Problem details: Every line of the entries below from the one containing "r2SCAN predicts that Cd substituting" to the one containing "r2SCAN predicts that ZrTi3N", both ends included, must be written out exactly. No other line belongs in the answer.

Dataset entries
************

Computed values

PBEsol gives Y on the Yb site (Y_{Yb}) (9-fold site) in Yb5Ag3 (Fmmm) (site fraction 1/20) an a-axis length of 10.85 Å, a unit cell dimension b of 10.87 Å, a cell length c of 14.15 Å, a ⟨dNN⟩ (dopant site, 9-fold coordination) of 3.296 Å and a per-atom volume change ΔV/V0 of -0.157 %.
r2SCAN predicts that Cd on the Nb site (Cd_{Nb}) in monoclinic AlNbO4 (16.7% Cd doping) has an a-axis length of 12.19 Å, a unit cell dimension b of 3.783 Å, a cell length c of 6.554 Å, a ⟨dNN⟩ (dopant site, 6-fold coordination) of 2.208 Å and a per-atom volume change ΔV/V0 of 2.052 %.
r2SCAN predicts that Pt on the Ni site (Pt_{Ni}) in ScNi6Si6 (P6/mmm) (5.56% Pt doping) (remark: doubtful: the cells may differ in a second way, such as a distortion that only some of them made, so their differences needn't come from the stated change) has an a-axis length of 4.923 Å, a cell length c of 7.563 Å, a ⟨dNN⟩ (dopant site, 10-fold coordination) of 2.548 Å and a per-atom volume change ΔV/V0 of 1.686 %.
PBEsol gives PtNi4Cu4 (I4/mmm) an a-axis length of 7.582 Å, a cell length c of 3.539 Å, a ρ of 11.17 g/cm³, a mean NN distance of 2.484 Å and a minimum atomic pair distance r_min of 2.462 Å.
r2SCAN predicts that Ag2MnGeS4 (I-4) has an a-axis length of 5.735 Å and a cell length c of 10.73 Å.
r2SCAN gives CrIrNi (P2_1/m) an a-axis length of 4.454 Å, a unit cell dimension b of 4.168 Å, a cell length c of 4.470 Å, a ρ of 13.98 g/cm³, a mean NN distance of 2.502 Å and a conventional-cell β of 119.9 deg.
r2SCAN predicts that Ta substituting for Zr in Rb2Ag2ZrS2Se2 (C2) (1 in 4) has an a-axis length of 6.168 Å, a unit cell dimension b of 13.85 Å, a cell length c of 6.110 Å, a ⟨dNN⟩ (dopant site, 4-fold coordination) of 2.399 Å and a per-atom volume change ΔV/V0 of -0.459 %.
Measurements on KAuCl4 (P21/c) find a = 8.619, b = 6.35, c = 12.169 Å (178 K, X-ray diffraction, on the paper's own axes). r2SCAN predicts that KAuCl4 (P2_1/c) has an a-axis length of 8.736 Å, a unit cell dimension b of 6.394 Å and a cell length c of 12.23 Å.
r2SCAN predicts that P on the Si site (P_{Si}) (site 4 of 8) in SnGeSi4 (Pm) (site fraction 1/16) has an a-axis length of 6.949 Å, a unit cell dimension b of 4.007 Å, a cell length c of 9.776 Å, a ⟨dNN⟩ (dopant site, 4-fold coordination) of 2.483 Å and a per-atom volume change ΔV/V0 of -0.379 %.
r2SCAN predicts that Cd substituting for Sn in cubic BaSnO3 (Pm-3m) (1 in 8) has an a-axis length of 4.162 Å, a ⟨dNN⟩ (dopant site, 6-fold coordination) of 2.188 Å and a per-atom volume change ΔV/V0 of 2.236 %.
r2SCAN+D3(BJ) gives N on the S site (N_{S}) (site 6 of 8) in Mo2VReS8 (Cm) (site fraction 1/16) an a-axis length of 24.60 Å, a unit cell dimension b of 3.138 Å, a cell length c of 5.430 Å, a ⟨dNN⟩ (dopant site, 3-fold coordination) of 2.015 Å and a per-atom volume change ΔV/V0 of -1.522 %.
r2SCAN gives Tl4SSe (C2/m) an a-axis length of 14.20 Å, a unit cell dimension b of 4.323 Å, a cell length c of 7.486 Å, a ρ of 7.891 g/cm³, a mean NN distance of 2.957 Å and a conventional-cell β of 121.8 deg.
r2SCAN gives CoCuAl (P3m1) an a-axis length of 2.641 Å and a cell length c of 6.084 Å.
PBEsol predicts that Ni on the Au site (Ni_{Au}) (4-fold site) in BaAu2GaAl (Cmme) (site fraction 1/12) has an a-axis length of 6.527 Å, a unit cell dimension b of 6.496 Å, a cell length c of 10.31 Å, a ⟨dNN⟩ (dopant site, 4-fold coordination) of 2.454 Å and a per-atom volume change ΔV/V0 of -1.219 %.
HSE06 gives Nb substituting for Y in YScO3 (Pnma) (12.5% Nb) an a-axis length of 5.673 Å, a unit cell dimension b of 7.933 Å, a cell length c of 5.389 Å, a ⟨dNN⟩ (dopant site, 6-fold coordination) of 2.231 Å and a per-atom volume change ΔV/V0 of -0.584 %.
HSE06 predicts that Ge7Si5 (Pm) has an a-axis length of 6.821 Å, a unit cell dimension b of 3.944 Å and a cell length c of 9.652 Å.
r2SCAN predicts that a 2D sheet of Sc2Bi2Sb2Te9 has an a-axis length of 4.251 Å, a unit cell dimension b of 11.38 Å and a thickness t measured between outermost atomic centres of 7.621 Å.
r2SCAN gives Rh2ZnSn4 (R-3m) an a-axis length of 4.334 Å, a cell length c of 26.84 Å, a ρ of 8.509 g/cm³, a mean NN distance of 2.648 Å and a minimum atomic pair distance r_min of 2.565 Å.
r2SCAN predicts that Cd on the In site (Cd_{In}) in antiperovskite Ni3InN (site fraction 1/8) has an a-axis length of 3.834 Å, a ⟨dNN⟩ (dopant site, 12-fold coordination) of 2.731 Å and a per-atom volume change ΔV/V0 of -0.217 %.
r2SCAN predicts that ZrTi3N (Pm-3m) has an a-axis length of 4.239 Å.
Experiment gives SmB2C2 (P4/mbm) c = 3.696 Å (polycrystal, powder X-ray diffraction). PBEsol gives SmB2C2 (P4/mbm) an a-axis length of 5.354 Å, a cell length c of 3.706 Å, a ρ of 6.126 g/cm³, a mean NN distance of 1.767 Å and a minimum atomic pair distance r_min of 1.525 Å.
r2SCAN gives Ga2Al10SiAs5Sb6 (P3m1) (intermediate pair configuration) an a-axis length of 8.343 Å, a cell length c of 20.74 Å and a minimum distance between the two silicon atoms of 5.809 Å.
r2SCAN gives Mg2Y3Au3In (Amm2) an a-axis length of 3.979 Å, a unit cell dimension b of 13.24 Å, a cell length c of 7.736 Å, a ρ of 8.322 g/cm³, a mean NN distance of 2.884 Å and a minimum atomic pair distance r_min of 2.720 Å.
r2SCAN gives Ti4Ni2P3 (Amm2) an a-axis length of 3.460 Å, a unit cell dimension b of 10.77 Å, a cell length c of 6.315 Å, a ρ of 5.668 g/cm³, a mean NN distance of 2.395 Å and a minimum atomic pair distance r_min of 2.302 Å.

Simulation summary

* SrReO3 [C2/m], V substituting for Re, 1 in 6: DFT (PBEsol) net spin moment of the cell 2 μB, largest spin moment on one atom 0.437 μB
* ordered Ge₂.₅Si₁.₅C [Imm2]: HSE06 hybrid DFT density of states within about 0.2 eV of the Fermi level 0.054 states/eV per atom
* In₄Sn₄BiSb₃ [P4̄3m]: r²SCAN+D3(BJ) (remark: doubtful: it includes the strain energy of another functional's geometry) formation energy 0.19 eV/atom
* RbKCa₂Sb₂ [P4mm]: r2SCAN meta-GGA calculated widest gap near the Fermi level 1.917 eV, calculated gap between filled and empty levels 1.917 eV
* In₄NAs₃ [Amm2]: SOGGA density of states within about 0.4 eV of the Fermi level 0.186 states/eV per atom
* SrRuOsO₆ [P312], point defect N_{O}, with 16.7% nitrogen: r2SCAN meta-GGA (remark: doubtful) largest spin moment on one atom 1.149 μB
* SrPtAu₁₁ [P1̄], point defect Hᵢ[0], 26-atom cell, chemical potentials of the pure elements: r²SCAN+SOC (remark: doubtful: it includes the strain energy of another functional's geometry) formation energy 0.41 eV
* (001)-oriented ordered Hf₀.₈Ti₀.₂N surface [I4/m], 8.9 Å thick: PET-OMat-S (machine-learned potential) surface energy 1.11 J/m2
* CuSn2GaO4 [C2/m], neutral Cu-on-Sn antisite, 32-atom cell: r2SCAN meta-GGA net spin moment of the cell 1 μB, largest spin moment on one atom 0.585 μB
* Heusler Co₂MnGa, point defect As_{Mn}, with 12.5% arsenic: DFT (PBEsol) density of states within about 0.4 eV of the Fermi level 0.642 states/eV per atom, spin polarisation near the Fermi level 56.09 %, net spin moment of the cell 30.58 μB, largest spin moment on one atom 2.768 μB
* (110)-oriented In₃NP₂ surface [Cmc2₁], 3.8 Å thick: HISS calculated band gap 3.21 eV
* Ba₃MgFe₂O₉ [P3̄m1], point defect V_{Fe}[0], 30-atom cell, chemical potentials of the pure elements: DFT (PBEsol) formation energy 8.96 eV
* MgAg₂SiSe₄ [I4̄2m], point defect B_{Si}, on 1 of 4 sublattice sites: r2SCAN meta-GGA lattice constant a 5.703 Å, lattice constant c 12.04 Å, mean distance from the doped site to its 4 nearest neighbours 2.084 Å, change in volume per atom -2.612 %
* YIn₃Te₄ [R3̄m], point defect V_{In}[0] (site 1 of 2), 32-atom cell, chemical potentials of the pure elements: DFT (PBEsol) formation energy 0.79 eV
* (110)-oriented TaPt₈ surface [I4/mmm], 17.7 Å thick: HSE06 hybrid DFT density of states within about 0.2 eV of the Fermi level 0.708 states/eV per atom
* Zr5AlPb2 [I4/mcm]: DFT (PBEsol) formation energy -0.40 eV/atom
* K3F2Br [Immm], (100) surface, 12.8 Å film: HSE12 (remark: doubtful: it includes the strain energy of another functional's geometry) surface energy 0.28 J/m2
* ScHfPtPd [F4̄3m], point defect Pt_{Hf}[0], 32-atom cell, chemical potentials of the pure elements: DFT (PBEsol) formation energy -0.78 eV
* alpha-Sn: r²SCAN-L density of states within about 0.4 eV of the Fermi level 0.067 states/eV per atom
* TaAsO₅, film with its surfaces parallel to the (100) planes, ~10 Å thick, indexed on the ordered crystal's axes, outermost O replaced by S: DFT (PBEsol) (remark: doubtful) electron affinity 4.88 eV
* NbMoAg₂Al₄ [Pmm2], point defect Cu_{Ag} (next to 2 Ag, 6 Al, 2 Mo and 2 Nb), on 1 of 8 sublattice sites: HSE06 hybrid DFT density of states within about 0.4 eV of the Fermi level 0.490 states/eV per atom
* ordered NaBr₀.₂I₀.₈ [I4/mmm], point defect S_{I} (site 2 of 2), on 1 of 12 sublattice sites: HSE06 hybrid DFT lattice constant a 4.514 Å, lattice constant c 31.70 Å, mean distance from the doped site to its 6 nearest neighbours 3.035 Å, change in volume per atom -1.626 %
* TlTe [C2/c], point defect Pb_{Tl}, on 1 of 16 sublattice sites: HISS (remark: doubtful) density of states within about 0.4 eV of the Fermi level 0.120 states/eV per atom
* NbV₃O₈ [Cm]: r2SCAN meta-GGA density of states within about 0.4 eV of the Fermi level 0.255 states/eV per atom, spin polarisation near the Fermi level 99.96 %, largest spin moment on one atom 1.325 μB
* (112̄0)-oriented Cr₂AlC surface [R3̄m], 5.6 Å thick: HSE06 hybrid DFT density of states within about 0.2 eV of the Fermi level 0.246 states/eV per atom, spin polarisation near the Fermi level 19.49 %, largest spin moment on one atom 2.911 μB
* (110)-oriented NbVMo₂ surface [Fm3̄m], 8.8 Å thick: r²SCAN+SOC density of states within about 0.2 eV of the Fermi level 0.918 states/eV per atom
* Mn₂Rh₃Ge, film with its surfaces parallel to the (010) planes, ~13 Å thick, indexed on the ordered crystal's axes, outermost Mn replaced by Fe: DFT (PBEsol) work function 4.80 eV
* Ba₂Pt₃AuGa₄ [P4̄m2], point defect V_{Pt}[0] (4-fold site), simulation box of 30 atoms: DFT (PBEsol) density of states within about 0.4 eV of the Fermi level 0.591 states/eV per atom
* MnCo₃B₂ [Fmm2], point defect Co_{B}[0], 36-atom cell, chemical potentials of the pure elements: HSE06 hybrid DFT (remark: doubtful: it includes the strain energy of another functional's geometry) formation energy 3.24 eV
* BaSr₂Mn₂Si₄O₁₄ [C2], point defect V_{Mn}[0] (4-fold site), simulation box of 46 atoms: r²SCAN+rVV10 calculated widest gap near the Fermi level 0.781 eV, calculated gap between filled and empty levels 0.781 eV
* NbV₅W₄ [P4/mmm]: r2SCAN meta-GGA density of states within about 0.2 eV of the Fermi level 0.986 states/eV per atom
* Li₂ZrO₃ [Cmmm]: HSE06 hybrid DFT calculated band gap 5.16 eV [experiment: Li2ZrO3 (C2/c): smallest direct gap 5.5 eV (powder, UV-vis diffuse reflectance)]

************

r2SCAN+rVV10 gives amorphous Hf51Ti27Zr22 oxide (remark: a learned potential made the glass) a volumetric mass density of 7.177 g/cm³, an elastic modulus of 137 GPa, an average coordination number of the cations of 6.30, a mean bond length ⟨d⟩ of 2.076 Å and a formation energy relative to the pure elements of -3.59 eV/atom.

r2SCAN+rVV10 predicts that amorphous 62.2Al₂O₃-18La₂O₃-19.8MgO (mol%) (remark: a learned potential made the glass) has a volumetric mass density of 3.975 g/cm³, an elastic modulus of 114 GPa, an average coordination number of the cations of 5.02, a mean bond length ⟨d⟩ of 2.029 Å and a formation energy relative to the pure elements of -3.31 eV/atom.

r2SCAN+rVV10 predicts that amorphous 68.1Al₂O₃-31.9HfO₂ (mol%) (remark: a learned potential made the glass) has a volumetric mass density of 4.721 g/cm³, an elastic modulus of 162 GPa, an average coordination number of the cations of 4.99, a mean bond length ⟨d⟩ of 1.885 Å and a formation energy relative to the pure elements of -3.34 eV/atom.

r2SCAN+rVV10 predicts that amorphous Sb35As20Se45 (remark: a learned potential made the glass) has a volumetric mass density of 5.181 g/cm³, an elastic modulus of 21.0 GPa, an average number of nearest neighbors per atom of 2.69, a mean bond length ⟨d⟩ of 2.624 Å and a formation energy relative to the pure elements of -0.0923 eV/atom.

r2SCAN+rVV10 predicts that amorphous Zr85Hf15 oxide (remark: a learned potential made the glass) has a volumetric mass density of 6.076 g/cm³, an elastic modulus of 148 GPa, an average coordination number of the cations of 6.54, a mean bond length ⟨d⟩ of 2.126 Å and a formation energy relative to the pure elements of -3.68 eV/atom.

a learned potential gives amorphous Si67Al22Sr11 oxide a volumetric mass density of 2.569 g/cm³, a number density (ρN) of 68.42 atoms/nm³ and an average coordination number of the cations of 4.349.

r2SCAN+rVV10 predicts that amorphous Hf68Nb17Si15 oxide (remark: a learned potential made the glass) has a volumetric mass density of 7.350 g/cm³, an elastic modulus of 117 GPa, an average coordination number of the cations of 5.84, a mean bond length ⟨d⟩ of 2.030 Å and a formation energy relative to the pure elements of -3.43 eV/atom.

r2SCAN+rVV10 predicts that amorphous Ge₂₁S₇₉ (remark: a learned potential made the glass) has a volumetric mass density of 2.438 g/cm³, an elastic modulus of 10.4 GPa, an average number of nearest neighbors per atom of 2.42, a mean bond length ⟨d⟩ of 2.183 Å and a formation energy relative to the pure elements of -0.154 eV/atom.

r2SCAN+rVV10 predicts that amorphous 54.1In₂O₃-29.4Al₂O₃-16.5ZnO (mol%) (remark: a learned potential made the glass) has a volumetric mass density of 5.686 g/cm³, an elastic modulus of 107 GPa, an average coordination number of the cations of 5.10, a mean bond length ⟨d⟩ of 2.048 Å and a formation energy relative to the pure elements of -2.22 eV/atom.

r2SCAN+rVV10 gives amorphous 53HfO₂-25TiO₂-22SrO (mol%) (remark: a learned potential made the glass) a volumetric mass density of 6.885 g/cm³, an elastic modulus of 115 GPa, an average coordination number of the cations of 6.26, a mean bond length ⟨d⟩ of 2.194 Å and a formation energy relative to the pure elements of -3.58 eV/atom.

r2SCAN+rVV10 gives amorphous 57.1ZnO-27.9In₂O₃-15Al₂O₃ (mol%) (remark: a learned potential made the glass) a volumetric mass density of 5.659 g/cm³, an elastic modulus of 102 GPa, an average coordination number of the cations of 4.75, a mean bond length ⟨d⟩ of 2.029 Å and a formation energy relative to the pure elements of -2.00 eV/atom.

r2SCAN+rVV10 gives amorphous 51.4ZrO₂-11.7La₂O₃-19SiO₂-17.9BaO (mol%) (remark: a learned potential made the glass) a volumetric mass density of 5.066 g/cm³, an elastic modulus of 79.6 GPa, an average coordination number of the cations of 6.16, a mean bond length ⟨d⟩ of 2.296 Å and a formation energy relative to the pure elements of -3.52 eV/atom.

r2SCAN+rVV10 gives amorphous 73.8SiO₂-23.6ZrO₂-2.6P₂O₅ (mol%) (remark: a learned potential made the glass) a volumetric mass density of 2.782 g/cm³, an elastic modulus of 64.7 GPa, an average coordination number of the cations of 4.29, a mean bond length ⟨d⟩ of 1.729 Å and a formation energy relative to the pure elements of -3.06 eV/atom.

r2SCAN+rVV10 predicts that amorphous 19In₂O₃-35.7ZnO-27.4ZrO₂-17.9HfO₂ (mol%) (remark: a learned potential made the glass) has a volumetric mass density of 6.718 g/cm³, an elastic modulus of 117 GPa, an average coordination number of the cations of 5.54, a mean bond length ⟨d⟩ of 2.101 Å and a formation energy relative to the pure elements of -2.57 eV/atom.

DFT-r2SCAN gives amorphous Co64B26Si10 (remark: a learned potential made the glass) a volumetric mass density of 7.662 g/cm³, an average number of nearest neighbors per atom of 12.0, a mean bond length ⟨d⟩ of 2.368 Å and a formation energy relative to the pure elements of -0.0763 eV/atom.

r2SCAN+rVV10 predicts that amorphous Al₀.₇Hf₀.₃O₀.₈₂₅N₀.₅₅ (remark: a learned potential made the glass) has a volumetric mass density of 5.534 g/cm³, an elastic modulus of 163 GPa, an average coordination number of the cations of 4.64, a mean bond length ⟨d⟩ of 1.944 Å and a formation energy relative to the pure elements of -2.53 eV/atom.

************

Problem solution:
r2SCAN predicts that Cd substituting for Sn in cubic BaSnO3 (Pm-3m) (1 in 8) has an a-axis length of 4.162 Å, a ⟨dNN⟩ (dopant site, 6-fold coordination) of 2.188 Å and a per-atom volume change ΔV/V0 of 2.236 %.
r2SCAN+D3(BJ) gives N on the S site (N_{S}) (site 6 of 8) in Mo2VReS8 (Cm) (site fraction 1/16) an a-axis length of 24.60 Å, a unit cell dimension b of 3.138 Å, a cell length c of 5.430 Å, a ⟨dNN⟩ (dopant site, 3-fold coordination) of 2.015 Å and a per-atom volume change ΔV/V0 of -1.522 %.
r2SCAN gives Tl4SSe (C2/m) an a-axis length of 14.20 Å, a unit cell dimension b of 4.323 Å, a cell length c of 7.486 Å, a ρ of 7.891 g/cm³, a mean NN distance of 2.957 Å and a conventional-cell β of 121.8 deg.
r2SCAN gives CoCuAl (P3m1) an a-axis length of 2.641 Å and a cell length c of 6.084 Å.
PBEsol predicts that Ni on the Au site (Ni_{Au}) (4-fold site) in BaAu2GaAl (Cmme) (site fraction 1/12) has an a-axis length of 6.527 Å, a unit cell dimension b of 6.496 Å, a cell length c of 10.31 Å, a ⟨dNN⟩ (dopant site, 4-fold coordination) of 2.454 Å and a per-atom volume change ΔV/V0 of -1.219 %.
HSE06 gives Nb substituting for Y in YScO3 (Pnma) (12.5% Nb) an a-axis length of 5.673 Å, a unit cell dimension b of 7.933 Å, a cell length c of 5.389 Å, a ⟨dNN⟩ (dopant site, 6-fold coordination) of 2.231 Å and a per-atom volume change ΔV/V0 of -0.584 %.
HSE06 predicts that Ge7Si5 (Pm) has an a-axis length of 6.821 Å, a unit cell dimension b of 3.944 Å and a cell length c of 9.652 Å.
r2SCAN predicts that a 2D sheet of Sc2Bi2Sb2Te9 has an a-axis length of 4.251 Å, a unit cell dimension b of 11.38 Å and a thickness t measured between outermost atomic centres of 7.621 Å.
r2SCAN gives Rh2ZnSn4 (R-3m) an a-axis length of 4.334 Å, a cell length c of 26.84 Å, a ρ of 8.509 g/cm³, a mean NN distance of 2.648 Å and a minimum atomic pair distance r_min of 2.565 Å.
r2SCAN predicts that Cd on the In site (Cd_{In}) in antiperovskite Ni3InN (site fraction 1/8) has an a-axis length of 3.834 Å, a ⟨dNN⟩ (dopant site, 12-fold coordination) of 2.731 Å and a per-atom volume change ΔV/V0 of -0.217 %.
r2SCAN predicts that ZrTi3N (Pm-3m) has an a-axis length of 4.239 Å.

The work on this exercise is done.